Shakers owner Steve Dale said the governing body was “working against” the beleaguered League One club.

The game with MK Dons was called off on Monday as the EFL said Bury failed to show evidence of financial viability.

Jevans told BBC Radio Manchester: “We want to see that players have been paid and we want to see assurance of funding the club can be run for the season.”

She added: “It’s simply not true we’re standing in their way. We are here 24 hours a day to work with him but it is up to him to provide the information that is required.”

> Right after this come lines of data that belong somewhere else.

Sc4SBr6 (Pbam, #55) by r2SCAN+rVV10 → plasma energy 1.94 eV, rms electron group velocity at E_F 3.62 ×10⁵ m/s, bulk resistivity × electron mean free path 51.3 ×10⁻¹⁶ Ω m², minimum plasma energy ħω_p 0.13 eV, maximum plasma frequency 3.36 eV, resistivity scaling figure of merit ρλ for the best axis 17.2 ×10⁻¹⁶ Ω m²
yttrium palladium phosphide YPd4P2 (Pnma, #62) by r2SCAN meta-GGA → plasma energy 2.84 eV, rms electron group velocity at E_F 4.06 ×10⁵ m/s, bulk resistivity × electron mean free path 26.2 ×10⁻¹⁶ Ω m², minimum plasma energy ħω_p 1.12 eV, maximum plasma frequency 4.03 eV, resistivity scaling figure of merit ρλ for the best axis 13.7 ×10⁻¹⁶ Ω m²
YZr2Rh intermetallic (P4mm, #99) by r2SCAN meta-GGA → plasma energy 3.75 eV, rms electron group velocity at E_F 3.63 ×10⁵ m/s, bulk resistivity × electron mean free path 13.4 ×10⁻¹⁶ Ω m², minimum plasma energy ħω_p 3.13 eV, maximum plasma frequency 4.02 eV, resistivity scaling figure of merit ρλ for the best axis 12.0 ×10⁻¹⁶ Ω m²
MnSi4P4 (P1, #1) by r2SCAN meta-GGA → plasma energy 1.72 eV, rms electron group velocity at E_F 3.23 ×10⁵ m/s, bulk resistivity × electron mean free path 58.4 ×10⁻¹⁶ Ω m², minimum plasma energy ħω_p 1.45 eV, maximum plasma frequency 2.04 eV, resistivity scaling figure of merit ρλ for the best axis 42.5 ×10⁻¹⁶ Ω m²
CrIrSe4 (P21/c) by r2SCAN meta-GGA → plasma energy 2.32 eV, rms electron group velocity at E_F 3.16 ×10⁵ m/s, bulk resistivity × electron mean free path 31.4 ×10⁻¹⁶ Ω m², minimum plasma energy ħω_p 2.02 eV, maximum plasma frequency 2.62 eV, resistivity scaling figure of merit ρλ for the best axis 27.4 ×10⁻¹⁶ Ω m²
InGaSn6 intermetallic (P4/mmm, #123) by r2SCAN meta-GGA → plasma energy 8.93 eV, rms electron group velocity at E_F 12.7 ×10⁵ m/s, bulk resistivity × electron mean free path 8.19 ×10⁻¹⁶ Ω m², minimum plasma energy ħω_p 8.89 eV, maximum plasma frequency 8.96 eV, resistivity scaling figure of merit ρλ for the best axis 8.01 ×10⁻¹⁶ Ω m²
NbBi2 (I4/mcm) by r2SCAN+rVV10 → plasma energy 3.66 eV, rms electron group velocity at E_F 4.38 ×10⁵ m/s, bulk resistivity × electron mean free path 17.5 ×10⁻¹⁶ Ω m², minimum plasma energy ħω_p 2.98 eV, maximum plasma frequency 4.74 eV, resistivity scaling figure of merit ρλ for the best axis 11.1 ×10⁻¹⁶ Ω m²
TaNb3In (C2/m) by r2SCAN meta-GGA → plasma energy 3.26 eV, rms electron group velocity at E_F 2.75 ×10⁵ m/s, bulk resistivity × electron mean free path 13.9 ×10⁻¹⁶ Ω m², minimum plasma energy ħω_p 3.07 eV, maximum plasma frequency 3.51 eV, resistivity scaling figure of merit ρλ for the best axis 11.8 ×10⁻¹⁶ Ω m²
tetragonal palladium monoxide (P42/mmc, #131) by r2SCAN meta-GGA → plasma energy 1.40 eV, rms electron group velocity at E_F 2.37 ×10⁵ m/s, bulk resistivity × electron mean free path 65.7 ×10⁻¹⁶ Ω m², minimum plasma energy ħω_p 1.11 eV, maximum plasma frequency 1.52 eV, resistivity scaling figure of merit ρλ for the best axis 58.2 ×10⁻¹⁶ Ω m²
Mg2TiPd9 intermetallic (P4/mmm, #123) by r2SCAN meta-GGA → plasma energy 4.29 eV, rms electron group velocity at E_F 3.55 ×10⁵ m/s, bulk resistivity × electron mean free path 11.5 ×10⁻¹⁶ Ω m², minimum plasma energy ħω_p 3.24 eV, maximum plasma frequency 4.72 eV, resistivity scaling figure of merit ρλ for the best axis 9.97 ×10⁻¹⁶ Ω m²
V2CoNi6 (Fmmm) by r2SCAN meta-GGA → plasma energy 2.56 eV, rms electron group velocity at E_F 1.97 ×10⁵ m/s, bulk resistivity × electron mean free path 16.6 ×10⁻¹⁶ Ω m², minimum plasma energy ħω_p 1.74 eV, maximum plasma frequency 2.97 eV, resistivity scaling figure of merit ρλ for the best axis 12.6 ×10⁻¹⁶ Ω m²
Sr3Pt2Sn3 intermetallic (C2/m, #12) by r2SCAN meta-GGA → plasma energy 3.28 eV, rms electron group velocity at E_F 4.85 ×10⁵ m/s, bulk resistivity × electron mean free path 24.0 ×10⁻¹⁶ Ω m², minimum plasma energy ħω_p 2.63 eV, maximum plasma frequency 3.61 eV, resistivity scaling figure of merit ρλ for the best axis 19.3 ×10⁻¹⁶ Ω m²
calcium nickel arsenide Ca3Ni6As5 (Pmmn, #59) by r2SCAN meta-GGA → plasma energy 2.89 eV, rms electron group velocity at E_F 2.80 ×10⁵ m/s, bulk resistivity × electron mean free path 18.1 ×10⁻¹⁶ Ω m², minimum plasma energy ħω_p 2.09 eV, maximum plasma frequency 3.87 eV, resistivity scaling figure of merit ρλ for the best axis 10.7 ×10⁻¹⁶ Ω m²
NiPtZn intermetallic (C2/m, #12) by r2SCAN meta-GGA → plasma energy 5.16 eV, rms electron group velocity at E_F 5.12 ×10⁵ m/s, bulk resistivity × electron mean free path 11.9 ×10⁻¹⁶ Ω m², minimum plasma energy ħω_p 4.66 eV, maximum plasma frequency 5.62 eV, resistivity scaling figure of merit ρλ for the best axis 11.1 ×10⁻¹⁶ Ω m²
ScMoMn4 intermetallic (F-43m, #216) by r2SCAN meta-GGA → plasma energy 1.67 eV, rms electron group velocity at E_F 1.32 ×10⁵ m/s, bulk resistivity × electron mean free path 24.9 ×10⁻¹⁶ Ω m²
A15 RhNb3 by r2SCAN meta-GGA → plasma energy 3.78 eV, rms electron group velocity at E_F 4.14 ×10⁵ m/s, bulk resistivity × electron mean free path 15.0 ×10⁻¹⁶ Ω m²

Calculated properties

We ran PET-OMat-S (machine-learned potential) on PdAu3In in P3m1 (remark: without LO-TO splitting) and found that its highest optical phonon frequency at Γ is 158 cm⁻¹.
We ran PBEsol on FeMnPdPt in Pmmm and found that its average volume per atom is 13.5 Å³ per atom.
We ran HSE06 on a freestanding sheet of MoS4W and found that its CBM depth below vacuum is 3.83 eV.
When AsBrPbSr in Pmm2 is calculated with PET-MAD-S 1.6+D3(BJ) (machine-learned potential), the enthalpy of formation is -1.01 eV/atom.
We ran AM05 on layered Li2MnO3 in C2/m and found that its calculated smallest direct gap is 1.697 eV. As measured, Li2MnO3 (C2/m) has an optical gap of 2.03 eV (roughly, at an unstated temperature, from the optical absorption edge).
When Al3AsP2 in Imm2 (at the lattice parameters of Ga3P2As) is calculated with PBEsol, the elastic Debye temperature θ_D is 468.5 K.
We ran PET-MAD-S 1.6 (machine-learned potential) on zinc-blende AsGa ((110) plane strained biaxially by +2.4%) and found that its E_strained − E_unstrained is 10.88 meV atom⁻¹ and its average in-plane normal stress (+ tensile, − compressive) is 3.112 GPa.
We ran PBEsol on Hf2Si4TaZr in Pmmm (P = 12 GPa) and found that its N(E) within ~0.2 eV of E_F is 0.487 states/eV per atom.
We ran PBE on Al4P3Sb in Amm2 and found that its m_h* (harmonic average over directions) is 0.265 m_e.
When Cd2SeTe in P-4m2 is calculated with MACE-MPA-0 (machine-learned potential), the lowest zone-centre optic mode frequency (negative when imaginary) is 35.56 cm⁻¹.
When MoSe2Te2Zr in Cm is calculated with PBE+D3(BJ), the calculated E_gap is 0.00 eV.
When inverse perovskite OSnSr3 (-3% [110] uniaxial strain) is calculated with PBE, the lowest zone-centre optic mode frequency (negative when imaginary) is 65.87 cm⁻¹.
We ran PET-OMat-S (machine-learned potential) on Al2NP in P3m1 ((0001) plane strained biaxially by -3%) and found that its average volume per atom is 14.6 Å³ per atom.
We ran PBE on Pt2S8SnTi in C2/m and found that its unit-cell edge length a is 11.87 Å, its unit cell dimension b is 7.211 Å, its unit cell dimension c is 7.235 Å, its density is 5.210 g/cc, its mean nearest-neighbour (NN) spacing is 2.428 Å and its β (conventional cell) is 123.2 deg.
We ran PBE+D3(BJ) on HfPtSe6Sn in P3m1 (at the lattice parameters of HfTiPtSe6) and found that its N(E) within ~0.2 eV of E_F is 0.139 states/eV per atom.
When β-tin Si in I41/amd is calculated with PBE, the N(E) within ~0.2 eV of E_F is 0.366 states/eV per atom and the average Fermi velocity is 12.53 10⁵ m/s.
When LiCO2 in P21/c is calculated with PET-OMat-S+D3(BJ) (machine-learned potential), the average volume per atom is 9.3 Å³ per atom.
When Cd3SSeTe in P3m1 is calculated with PET-OMat-S (machine-learned potential), the enthalpy of formation is -0.55 eV/atom.
We ran PBEsol on Al2Ir in P4/mmm (+0.5% [110] uniaxial strain) and found that its lowest zone-centre optic mode frequency (negative when imaginary) is 188.0 cm⁻¹.
We ran GW (G0W0@PBE) on GeO4Ti in Cmmm (at the lattice parameters of GeSiO4) and found that its calculated E_gap is 3.42 eV.
We ran r²SCAN on CaNbO6PbZr in F-43m and found that its N(E) within ~0.2 eV of E_F is 0.334 states/eV per atom.
We ran SCAN on In3N4Sc in Pm-3m ((001) plane strained biaxially by -3%) and found that its average volume per atom is 11.9 Å³ per atom.
When PbSc2ZrO6 in R32 is calculated with PBEsol, the effective mass of electrons is 0.74 m_e.
When ZrGa2-type Al2Ti (uniaxial [100] strain of +2.4%, laterally clamped) is calculated with MEAM (force field), the lowest zone-centre optic mode frequency (negative when imaginary) is 167.5 cm⁻¹.
We ran PBE+U on Ge2Li2Ni2O7 in Ama2 and found that its enthalpy of formation is -1.86 eV/atom.
We ran PBE on Ag3Au3Cu2 in P-4m2 (remark: doubtful: the k-mesh, or the interpolation on it, may be too coarse) and found that its N(E) within ~0.2 eV of E_F is 0.323 states/eV per atom.
We ran SCAN on FeTe2 in P63/mmc (remark: doubtful: it includes the strain energy of another functional's geometry) and found that its energy difference ΔE with respect to the Pnnm phase is 150.6 meV atom⁻¹.
We ran PBEsol on Al3As2P in P3m1 and found that its enthalpy of formation is -0.48 eV/atom.
When BiNbO6Pb2 in P4/mmm is calculated with MACE-MPA-0 (machine-learned potential), the enthalpy of formation is -1.59 eV/atom.
When InLiTe2 in P3m1 is calculated with LDA, the enthalpy of formation is -0.52 eV/atom.
We ran GW (G0W0@PBE) on Al2PAs in R3m (at 3 GPa) and found that its calculated smallest direct gap is 2.930 eV.
We ran LDA on HfO8TiV2 in Imm2 and found that its net spin moment is 0.17 μB per atom.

Jevans confirmed Bury’s trip to Accrington on Saturday, 10 August, would be suspended if Dale failed to meet the deadline of 12:00 BST on Friday to provide evidence on how the club will be funded.

She remains hopeful that there will be no need to call off Bolton’s opening game of the season at Wycombe, with a takeover “very close” to being completed.

Wanderers, who, like Bury, will start the season with a 12-point deduction, are set to be taken over by Football Ventures (Whites) Limited.

“We are looking at this in a very positive way. We are looking to get to a point where that match can go ahead,” she said.

“We have been assured by the information that we have and we are getting to the point where we can complete the formal documentation.”

‘The Premier League does support EFL clubs’

Burton Albion boss Nigel Clough has called on the Premier League to do more to boost the finances of clubs in the EFL.

He told BBC Sport that the league, the richest in the world, “has a responsibility to the rest of football”.

However, Jevans says she is “comfortable” with the amount of money that comes down to clubs in the EFL.

“The Premier League has a job to do. It’s an immensely successful league. It does support our clubs through solidarity payments and it also supports the grassroots through the Football Foundation,” she said.

“The Premier League does a lot – it gets headlines because of amount of money there is. It generates revenue but does support our clubs and we shouldn’t forget what they do already.

“You can always say someone can do more. The Premier League has its own business to run. We work collaboratively across a number of areas and I’m very comfortable with that.”